- **EXERCISE BRIEF**
Exactly as written, copy the lines that run from the start of the data below to the line containing "classing of a", both ends included.

- **DATA LISTING**
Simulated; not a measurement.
{"formula": "Mn3Te2Se2", "space_group": "C2/m", "property": "altermagnetism and spin splitting", "method": {"name": "r²SCAN", "program": "dft", "known_error": "Its classing of a given order agreed with a second analysis for all 137 antiferromagnets in our tests, so it is as sure as the calculated order and structure."}, "notes": ["The values leave out spin–orbit coupling.", "The remaining notes are on the crystal's structure and ground state.", "Without a U, r²SCAN can turn an insulating sulfide or selenide with moments into a metal, as r²SCAN did GaV₄S₈ in our tests, though most such metals had no gap in HSE06 either.", "r²SCAN can give a metal moments that are too large, or that the real one lacks, and can choose the wrong order.", "r²SCAN's large moments on Mn made several metals' volumes over 5% too large in our tests."], "caution": "The crystal's structure or ground state is in some doubt; see the notes after the results.", "values": {"is_altermagnet": false, "largest_spin_moment_within_a_sphere_μB": 4.01}, "structure": {"cell": {"a": 14.107, "b": 3.979, "c": 6.631, "beta": 118.61}, "sites": [["Mn", "2a", 0, 0, 0], ["Mn", "4i", 0.2671, 0, 0.2115], ["Te", "4i", 0.3642, 0, 0.6962], ["Se", "4i", 0.119, 0, 0.8006]], "relaxed_in": "r²SCAN", "starting_structure": "a calculated one from the Alexandria database"}, "ground_state": {"method": "r²SCAN", "program": "dft", "energy_above_hull_meV_per_atom": 68, "magnetic_order": "antiferromagnetic"}, "notes_on_the_results": {"notes": ["In the calculated order, spins are opposed in all of the Mn2–Mn2 pairs at 3.28 Å and in none of the Mn1–Mn2 pairs at 3.33 Å. An element's sites are numbered as they come in the structure. The real crystal's pattern can be another.", "It isn't an altermagnet, since a translation takes one spin's atoms to the other's, which makes the two spins' bands the same at every k-point. None of the orders that were searched is one.", "The remaining notes are on the crystal's structure and ground state.", "Against the structure on which the magnetic orders were first compared, the lowest one's relaxation strains the crystal by up to 3.5% and shifts atoms by up to 0.12 Å."]}}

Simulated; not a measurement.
{"formula": "Cu8O8(NO3)", "space_group": "Fmm2", "property": "Bader charges", "method": {"name": "r²SCAN, with Bader's analysis of the density", "program": "our DFT code", "known_error": "In our tests on over 100 crystals, our DFT code's and VASP's mean charges of an element differed by 0.01 e in the median, and by about 0.3 e at most, in perchlorates, where our DFT code's match a calculation with all the electrons."}, "notes": ["Sites are numbered by element in the order of the structure's list, and are given only where an element's atoms differ by 0.05 e or more.", "A Bader charge is not an oxidation state: in a salt it's usually smaller, and in an alloy it also counts how the atoms share the space.", "Our own script averages the atoms' charges, and gives any maximum of the density on a bond between two like atoms of a non-metal or metalloid to those atoms.", "Electrons between the atoms, as in an electride, count as an atom's unless the density has a maximum there.", "The remaining notes are on the crystal's structure and ground state.", "Without a U, r²SCAN can turn an insulating oxide or halide with moments into a metal.", "r²SCAN can give a metal moments that are too large, or that the real one lacks, and can choose the wrong order."], "caution": "The crystal's structure or ground state is in some doubt; see the notes after the results.", "values": {"mean_charges_e": {"Cu": 1.16, "N": 0.88, "O": -0.92}, "charges_of_unlike_sites_e": {"Cu1": 1.14, "Cu2": 1.08, "Cu3": 1.2, "Cu4": 1.18, "Cu5": 1.15, "O1": -0.65, "O2": -0.59, "O3": -1.06, "O4": -1.03}, "mean_basin_volumes_Å3": {"Cu": 9.9, "N": 5.7, "O": 11.4}}, "structure": {"cell": {"a": 8.898, "b": 9.325, "c": 10.124}, "sites": [["Cu", "4a", 0, 0, 0], ["Cu", "4a", 0, 0, 0.2346], ["Cu", "8b", 0.25, 0.25, 0.1145], ["Cu", "8c", 0, 0.2482, 0.8621], ["Cu", "8d", 0.2492, 0, 0.3641], ["N", "4a", 0, 0, 0.6252], ["O", "4a", 0, 0, 0.7497], ["O", "8c", 0, 0.1168, 0.5655], ["O", "16e", 0.1483, 0.1431, 0.2566], ["O", "16e", 0.148, 0.14, 0.9735]], "relaxed_in": "r²SCAN", "starting_structure": "a calculated one from the Materials Project"}, "ground_state": {"method": "r²SCAN", "program": "our DFT code", "energy_above_hull_meV_per_atom": 50, "magnetic_order": "ferrimagnetic", "kind_of_order_is_decided_in_this_method": false}, "notes_on_the_results": {"notes": ["The remaining notes are on the crystal's structure and ground state.", "The magnetic order is undecided, since the lowest states are too close to rank with confidence."]}, "run_times": {"this_property": ["Our DFT code, r²SCAN single point with Bader charges (20 atoms, 432 k-points, spin-polarised): 2.9 min on 16 vCPUs (AMD EPYC)."]}}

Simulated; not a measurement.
{"formula": "V6Ga2Al", "space_group": "P-1", "property": "orbital make-up of the electronic states", "method": {"name": "r²SCAN, with Löwdin's projections of the states", "program": "our DFT code", "known_error": "In our tests on 61 crystals, our DFT code and VASP agreed within 0.05 eV on a centre and 1 point on a share nine times in ten, but another choice of orbitals often changes a share by 10 to 60% of itself, and typically moves a centre by 0.1 eV, or by 0.3 for an early metal's d and 0.7 for a metal's p."}, "notes": ["Our DFT code projects the states on free atoms' orbitals, made orthogonal by Löwdin's method, and our own script averages over energy, so counts and shares are approximate.", "A shell's centre is the mean energy of the middle 80% of its filled states, over all its element's atoms, and its marks are the means around their 10% and 90% points. Its count includes its share of the bonds, so a formally empty shell has one too.", "Energies are from the Fermi level, and states are counted down to −17 eV. A shell may have gaps between its marks, so its centre is a mean and needn't be a level. Weight in a distant band can pull a mark far out, and the centre too.", "Densities of states are of both spins, and are converged to about 5%, except beside narrow peaks and in dips. Those at the Fermi level are averaged over about 0.1 eV, so beside a steep edge they take in its tail.", "The rest of the states lies in shells that aren't named, such as most elements' outer s, or in no orbital, as between the atoms. Most metals' empty p shells aren't projected on, so their neighbours' counts and shares take in part of that weight."], "structure": {"cell": {"a": 2.584, "b": 6.643, "c": 7.345, "alpha": 101.58, "beta": 91.91, "gamma": 93.9}, "sites": [["V", "2i", 0.2415, 0.659, 0.1055], ["V", "2i", 0.3994, 0.994, 0.6699], ["V", "2i", 0.4488, 0.3416, 0.2273], ["Ga", "2i", 0.0547, 0.313, 0.5593], ["Al", "1a", 0, 0, 0]], "relaxed_in": "r²SCAN", "starting_structure": "a calculated one from the Alexandria database"}, "values": {"filled_shells": {"V 3d": {"electrons_per_atom": 4.0, "centre_eV": -1.37, "lower_mark_eV": -3.3, "upper_mark_eV": -0.3}, "Ga 4s": {"electrons_per_atom": 1.1, "centre_eV": -7.18, "lower_mark_eV": -10.0, "upper_mark_eV": -2.9}, "Ga 4p": {"electrons_per_atom": 2.5, "centre_eV": -3.44, "lower_mark_eV": -7.6, "upper_mark_eV": -1.0}, "Al 3p": {"electrons_per_atom": 2.5, "centre_eV": -3.1, "lower_mark_eV": -6.0, "upper_mark_eV": -1.0}}, "states_at_the_fermi_level_per_eV_per_atom": 0.75, "mean_states_per_eV_per_atom_in_ranges_from_the_fermi_level": {"−1.5 to 0 eV": 1.26, "−0.3 to 0 eV": 1.02, "0 to 0.3 eV": 0.58, "0 to 1.5 eV": 0.66}, "shares_at_the_fermi_level_percent": {"V 3d": 87, "Ga 4p": 5, "Al 3p": 1, "Ga 4s": 1, "the rest": 7}, "states_at_the_fermi_level_per_eV_per_atom_of_its_element": {"V 3d": 0.97, "Ga 4s": 0.019, "Ga 4p": 0.15, "Al 3p": 0.094}}, "ground_state": {"method": "r²SCAN", "program": "our DFT code", "energy_above_hull_meV_per_atom": 79, "magnetic_order": "none"}, "notes_on_the_results": {"notes": ["Within 1.5 eV of the Fermi level the density of states, per eV and atom and averaged over about 0.1 eV, is highest (1.57) at −1.05 eV. It stays above half of that from −1.98 to −0.03 eV, which reaches beyond those 1.5 eV. Within 1.5 eV of the Fermi level it is lowest (0.48) at +0.40 eV."]}, "run_times": {"this_property": ["Our DFT code, r²SCAN single point with density of states (9 atoms, 420 k-points, 2,250-point k-mesh for the density of states): 54 s on 16 vCPUs (Intel Xeon)."]}}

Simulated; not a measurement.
{"formula": "Ca3Ni2Si4", "space_group": "C2/m", "property": "Bader charges", "method": {"name": "r²SCAN, with Bader's analysis of the density", "program": "our DFT code", "known_error": "In our tests on over 100 crystals, our DFT code's and VASP's mean charges of an element differed by 0.01 e in the median, and by about 0.3 e at most, in perchlorates, where our DFT code's match a calculation with all the electrons."}, "notes": ["Sites are numbered by element in the order of the structure's list, and are given only where an element's atoms differ by 0.05 e or more.", "A Bader charge is not an oxidation state: in a salt it's usually smaller, and in an alloy it also counts how the atoms share the space.", "Our own script averages the atoms' charges, and gives any maximum of the density on a bond between two like atoms of a non-metal or metalloid to those atoms.", "Electrons between the atoms, as in an electride, count as an atom's unless the density has a maximum there."], "caution": "The crystal's structure or ground state is in some doubt; see the notes after the results.", "values": {"mean_charges_e": {"Ca": 1.36, "Ni": -0.97, "Si": -0.53}, "charges_of_unlike_sites_e": {"Si1": -0.3, "Si2": -0.77}, "mean_basin_volumes_Å3": {"Ca": 14.0, "Ni": 18.8, "Si": 22.7}}, "structure": {"cell": {"a": 10.918, "b": 3.862, "c": 8.576, "beta": 109.73}, "sites": [["Ca", "2a", 0, 0, 0], ["Ca", "4i", 0.399, 0, 0.316], ["Ni", "4i", 0.3194, 0, 0.6944], ["Si", "4i", 0.1595, 0, 0.4318], ["Si", "4i", 0.2768, 0, 0.9341]], "relaxed_in": "r²SCAN", "starting_structure": "a calculated one from the Alexandria database"}, "ground_state": {"method": "r²SCAN", "program": "our DFT code", "energy_above_hull_meV_per_atom": 68, "magnetic_order": "none"}, "notes_on_the_results": {"notes": ["The remaining notes are on the crystal's structure and ground state.", "The crystal's relaxation moved far from the starting structure.", "Another structure of this formula, one from Alexandria in space group C2/m too but with its atoms arranged differently, lies 25 meV per atom below the crystal."]}, "run_times": {"this_property": ["Our DFT code, r²SCAN single point with Bader charges (9 atoms, 588 k-points): 13 s on 16 vCPUs (Intel Xeon)."]}}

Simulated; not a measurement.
{"formula": "Ca2Pd3Au9", "space_group": "C222", "property": "electric field gradients and quadrupole couplings", "method": {"name": "r²SCAN", "program": "our DFT code", "known_error": "In our tests on 74 crystals, 83 quadrupole couplings of various elements lay typically 10% from the measured ones, and within 25% four times in five, though small ones can be far off."}, "notes": ["The gradients are for atoms at rest. Vzz is the tensor's principal value of largest size. A coupling is the size of eQVzz/h, for the isotope's tabulated quadrupole moment Q (Stone, IAEA, INDC(NDS)-0833, 2021). A site's number counts its element's sites in the structure's order. The gradients are calculated with harder PAW data than usual, which can change the gradients at elements other than Au by about a tenth.", "Spin–orbit coupling is left out, which can move the gradients at and beside Au. In our tests it moved some heavy elements' by next to nothing, and Bi's in Bi₂Se₃ by over half."], "caution": "Some of these results are doubtful; see the notes after them.", "structure": {"cell": {"a": 5.415, "b": 9.856, "c": 9.849}, "sites": [["Ca", "4k", 0.25, 0.25, 0.7484], ["Pd", "2a", 0, 0, 0], ["Pd", "2b", 0, 0.5, 0], ["Pd", "2c", 0.5, 0, 0.5], ["Au", "2d", 0, 0, 0.5], ["Au", "4k", 0.25, 0.25, 0.047], ["Au", "4k", 0.25, 0.25, 0.4458], ["Au", "8l", 0.2476, 0.4496, 0.2464]], "relaxed_in": "r²SCAN", "starting_structure": "a guess, made by putting other elements into another crystal's structure, and relaxing or resizing it with learned potentials"}, "values": {"sites": {"Ca": {"Vzz_1e21_V_per_m2": 1.16, "asymmetry": 0.02, "isotope": "43Ca", "quadrupole_coupling_size_MHz": 1.14, "highest_NQR_line_MHz": 0.245}, "Pd1": {"Vzz_1e21_V_per_m2": -3.61, "asymmetry": 0.07, "isotope": "105Pd", "quadrupole_coupling_size_MHz": 57.7, "highest_NQR_line_MHz": 17.3}, "Pd2": {"Vzz_1e21_V_per_m2": -2.94, "asymmetry": 0.33, "isotope": "105Pd", "quadrupole_coupling_size_MHz": 46.9, "highest_NQR_line_MHz": 13.8}, "Pd3": {"Vzz_1e21_V_per_m2": -3.61, "asymmetry": 0.05, "isotope": "105Pd", "quadrupole_coupling_size_MHz": 57.7, "highest_NQR_line_MHz": 17.3}}}, "ground_state": {"method": "r²SCAN", "program": "our DFT code", "energy_above_hull_meV_per_atom": 0, "magnetic_order": "none"}, "notes_on_the_results": {"notes": ["By Löwdin's projections, Au2's d orbitals hold 9.74 electrons, and dxy + dx²−y² − (dxz + dyz)/2 − dz² is −0.01, with z along the axis of Vzz; Au3's d orbitals hold 9.75 electrons, and dxy + dx²−y² − (dxz + dyz)/2 − dz² is +0.02, with z along the axis of Vzz; Au4's d orbitals hold 9.75 electrons, and dxy + dx²−y² − (dxz + dyz)/2 − dz² is 0.00, with z along the axis of Vzz. These counts move charge from anions to cations, so they compare only between sites with like neighbours, and to about 0.03 electron. A positive imbalance makes Vzz more positive, but uneven p orbitals, which aren't counted, often outweigh it.", "The gradient at Pd1, Pd2 and Pd3 is what is left of large parts that cancel. In our repeats of gradients over 0.3 × 10²¹ V/m² that passed our other checks, our DFT code's and VASP's sizes differed by over a quarter at 3 of 36 sites of Pd and 12 of 55 of Pt.", "At Ca, Pd1, Pd2 and Pd3, a coarser mesh of k-points may change the gradient by up to a quarter, or by 0.04 × 10²¹ V/m² where it is small.", "Where the asymmetry is near 1, Vzz's sign and axis say little."]}, "run_times": {"this_property": ["Our DFT code, r²SCAN single point with electric field gradients, 2 runs (14 atoms, 800 eV cutoff): 60 s (405 k-points) and 1.8 min (800 k-points) on 16 vCPUs (AMD EPYC).", "Our DFT code, r²SCAN single point (14 atoms, 405 k-points): 31 s on 16 vCPUs (AMD EPYC).", "Together these used 53 vCPU-minutes."]}}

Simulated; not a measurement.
{"formula": "Sc3AlSi2", "space_group": "Immm", "property": "Bader charges", "method": {"name": "r²SCAN, with Bader's analysis of the density", "program": "our DFT code", "known_error": "In our tests on over 100 crystals, our DFT code's and VASP's mean charges of an element differed by 0.01 e in the median, and by about 0.3 e at most, in perchlorates, where our DFT code's match a calculation with all the electrons."}, "notes": ["Sites are numbered by element in the order of the structure's list, and are given only where an element's atoms differ by 0.05 e or more.", "A Bader charge is not an oxidation state: in a salt it's usually smaller, and in an alloy it also counts how the atoms share the space.", "Our own script averages the atoms' charges, and gives any maximum of the density on a bond between two like atoms of a non-metal or metalloid to those atoms.", "Electrons between the atoms, as in an electride, count as an atom's unless the density has a maximum there."], "structure": {"cell": {"a": 3.869, "b": 4.073, "c": 14.287}, "sites": [["Sc", "2a", 0, 0, 0], ["Sc", "4j", 0.5, 0, 0.1743], ["Al", "2c", 0.5, 0.5, 0], ["Si", "4j", 0.5, 0, 0.3674]], "relaxed_in": "r²SCAN", "starting_structure": "a calculated one from the Alexandria database"}, "values": {"mean_charges_e": {"Sc": 1.45, "Al": 0.29, "Si": -2.32}, "charges_of_unlike_sites_e": {"Sc1": 1.34, "Sc2": 1.5}, "mean_basin_volumes_Å3": {"Sc": 12.0, "Al": 15.6, "Si": 30.5}}, "ground_state": {"method": "r²SCAN", "program": "our DFT code", "energy_above_hull_meV_per_atom": 40, "magnetic_order": "none"}, "run_times": {"this_property": ["Our DFT code, r²SCAN single point with Bader charges (6 atoms, 800 k-points): 14 s on 4 vCPUs (AMD EPYC)."]}}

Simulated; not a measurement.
{"formula": "Hf3Ni2PtZn3", "space_group": "P-62m", "property": "Bader charges", "method": {"name": "r²SCAN, with Bader's analysis of the density", "program": "our DFT code", "known_error": "In our tests on over 100 crystals, our DFT code's and VASP's mean charges of an element differed by 0.01 e in the median, and by about 0.3 e at most, in perchlorates, where our DFT code's match a calculation with all the electrons."}, "notes": ["A Bader charge is not an oxidation state: in a salt it's usually smaller, and in an alloy it also counts how the atoms share the space.", "Our own script averages the atoms' charges, and gives any maximum of the density on a bond between two like atoms of a non-metal or metalloid to those atoms.", "Electrons between the atoms, as in an electride, count as an atom's unless the density has a maximum there.", "The values leave out spin–orbit coupling."], "structure": {"cell": {"a": 6.913, "c": 3.421}, "sites": [["Hf", "3f", 0.4038, 0, 0], ["Ni", "2d", "1/3", "2/3", 0.5], ["Pt", "1a", 0, 0, 0], ["Zn", "3g", 0.7239, 0, 0.5]], "relaxed_in": "r²SCAN", "starting_structure": "a calculated one from the Open Quantum Materials Database"}, "values": {"mean_charges_e": {"Hf": 1.63, "Ni": -1.4, "Pt": -1.48, "Zn": -0.2}, "mean_basin_volumes_Å3": {"Hf": 14.1, "Ni": 17.5, "Pt": 21.6, "Zn": 14.3}}, "ground_state": {"method": "r²SCAN", "program": "our DFT code", "energy_above_hull_meV_per_atom": 33, "magnetic_order": "none"}, "run_times": {"this_property": ["Our DFT code, r²SCAN single point with Bader charges (9 atoms, 735 k-points): 52 s on 4 vCPUs (AMD EPYC)."]}}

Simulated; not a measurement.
{"formula": "MoB3", "space_group": "R-3m", "property": "surface energy and work function", "of": {"face": "(0 0 0 1)", "terminations": ["Mo, with 3 B at 1.56 Å beneath it as cut", "3 B, with Mo at 1.56 Å beneath it as cut"]}, "method": {"name": "r²SCAN on a slab", "program": "dft", "known_error": "In our r²SCAN tests, work functions were 0.2 eV too low on average and up to 0.7 (37 faces of 16 crystals), and five elements' mean surface energies within 21% of measurement; compounds' are untested."}, "notes": ["The surface stress is rough: in our test on one face of a metal, it went from 0.8 to 1.9 N/m with the mesh and the thickness.", "The cut breaks 51.1 Mo–B (2.33 to 2.34 Å) and 4.3 Mo–Mo (3.08 Å) bonds per nm², for the two new faces together.", "The slab's two sides differ, so its energy and stress are their means, and any pair of numbers is in the order of the terminations.", "The slab is bare and stoichiometric. A learned potential (PET-OMat) chose its cut and starting positions, from which r²SCAN relaxed it, with its middle held. A reconstruction may have been missed, and no other thickness was tried."], "values": {"mean_surface_energy_J_per_m2": 3.83, "work_function_eV": [3.91, 6.14], "mean_tensile_surface_stress_averaged_over_directions_N_per_m": 1.0, "outer_atoms_move_out_from_slab_middle_A": [{"Mo": -0.18}, {"B": -0.02}]}, "structure": {"cell": {"a": 5.205, "c": 9.353}, "sites": [["Mo", "6c", 0, 0, 0.1647], ["B", "18f", 0.3349, 0, 0]], "relaxed_in": "r²SCAN", "starting_structure": "a calculated one from the Materials Project", "slab": {"atoms": 32, "thickness_A": 12.5, "surface_cell": {"a": 5.2, "b": 5.2, "gamma": 120.0}}}, "ground_state": {"method": "r²SCAN", "program": "dft", "energy_above_hull_meV_per_atom": 2, "magnetic_order": "none"}, "notes_on_the_results": {"notes": ["Another cut of this face gives 3.42 J/m².", "Another cut of this face gives 3.64 J/m²."]}, "run_times": {"this_property": ["The learned potential PET-OMat, first guess at the structure, which DFT may not use (8 atoms): 11 s on 4 vCPUs (AMD EPYC).", "The learned potential PET-OMat, screening and relaxations of candidate slabs, 4 runs (at most 112 atoms): from 32 s (1 face) to 3.4 min (13 faces) on 16 vCPUs, summing to 5.6 min.", "r²SCAN relaxation in a fixed cell, 3 runs (cell with vacuum): from 29 s (32 atoms, 49 k-points, 5 steps) to 1.9 min (32 atoms, 63 k-points, 6 steps) on 4 vCPUs (AMD EPYC), summing to 2.9 min.", "r²SCAN relaxation in a fixed cell, 2 runs (cell with vacuum): 8 s (32 atoms, 49 k-points, 7 steps) and 50 s (64 atoms, 36 k-points, 6 steps) on 16 vCPUs (AMD EPYC).", "r²SCAN single point, 8 runs: from 17 s (8 atoms, 2,541 k-points) to 2.5 min (32 atoms, 143 k-points, cell with vacuum) on 4 vCPUs, summing to 7.5 min.", "r²SCAN single point (64 atoms, 78 k-points, cell with vacuum): 47 s on 16 vCPUs (AMD EPYC).", "r²SCAN relaxation in a fixed cell (32 atoms, 49 k-points, cell with vacuum, 5 steps): 10 s on 16 vCPUs (AMD EPYC).", "r²SCAN single point (32 atoms, 121 k-points, cell with vacuum): 11 s on 16 vCPUs (AMD EPYC).", "Together these used 2.8 vCPU-hours.", "These runs were for 6 cuts of its faces together."]}}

- **TASK ANSWER**
Simulated; not a measurement.
{"formula": "Mn3Te2Se2", "space_group": "C2/m", "property": "altermagnetism and spin splitting", "method": {"name": "r²SCAN", "program": "dft", "known_error": "Its classing of a given order agreed with a second analysis for all 137 antiferromagnets in our tests, so it is as sure as the calculated order and structure."}, "notes": ["The values leave out spin–orbit coupling.", "The remaining notes are on the crystal's structure and ground state.", "Without a U, r²SCAN can turn an insulating sulfide or selenide with moments into a metal, as r²SCAN did GaV₄S₈ in our tests, though most such metals had no gap in HSE06 either.", "r²SCAN can give a metal moments that are too large, or that the real one lacks, and can choose the wrong order.", "r²SCAN's large moments on Mn made several metals' volumes over 5% too large in our tests."], "caution": "The crystal's structure or ground state is in some doubt; see the notes after the results.", "values": {"is_altermagnet": false, "largest_spin_moment_within_a_sphere_μB": 4.01}, "structure": {"cell": {"a": 14.107, "b": 3.979, "c": 6.631, "beta": 118.61}, "sites": [["Mn", "2a", 0, 0, 0], ["Mn", "4i", 0.2671, 0, 0.2115], ["Te", "4i", 0.3642, 0, 0.6962], ["Se", "4i", 0.119, 0, 0.8006]], "relaxed_in": "r²SCAN", "starting_structure": "a calculated one from the Alexandria database"}, "ground_state": {"method": "r²SCAN", "program": "dft", "energy_above_hull_meV_per_atom": 68, "magnetic_order": "antiferromagnetic"}, "notes_on_the_results": {"notes": ["In the calculated order, spins are opposed in all of the Mn2–Mn2 pairs at 3.28 Å and in none of the Mn1–Mn2 pairs at 3.33 Å. An element's sites are numbered as they come in the structure. The real crystal's pattern can be another.", "It isn't an altermagnet, since a translation takes one spin's atoms to the other's, which makes the two spins' bands the same at every k-point. None of the orders that were searched is one.", "The remaining notes are on the crystal's structure and ground state.", "Against the structure on which the magnetic orders were first compared, the lowest one's relaxation strains the crystal by up to 3.5% and shifts atoms by up to 0.12 Å."]}}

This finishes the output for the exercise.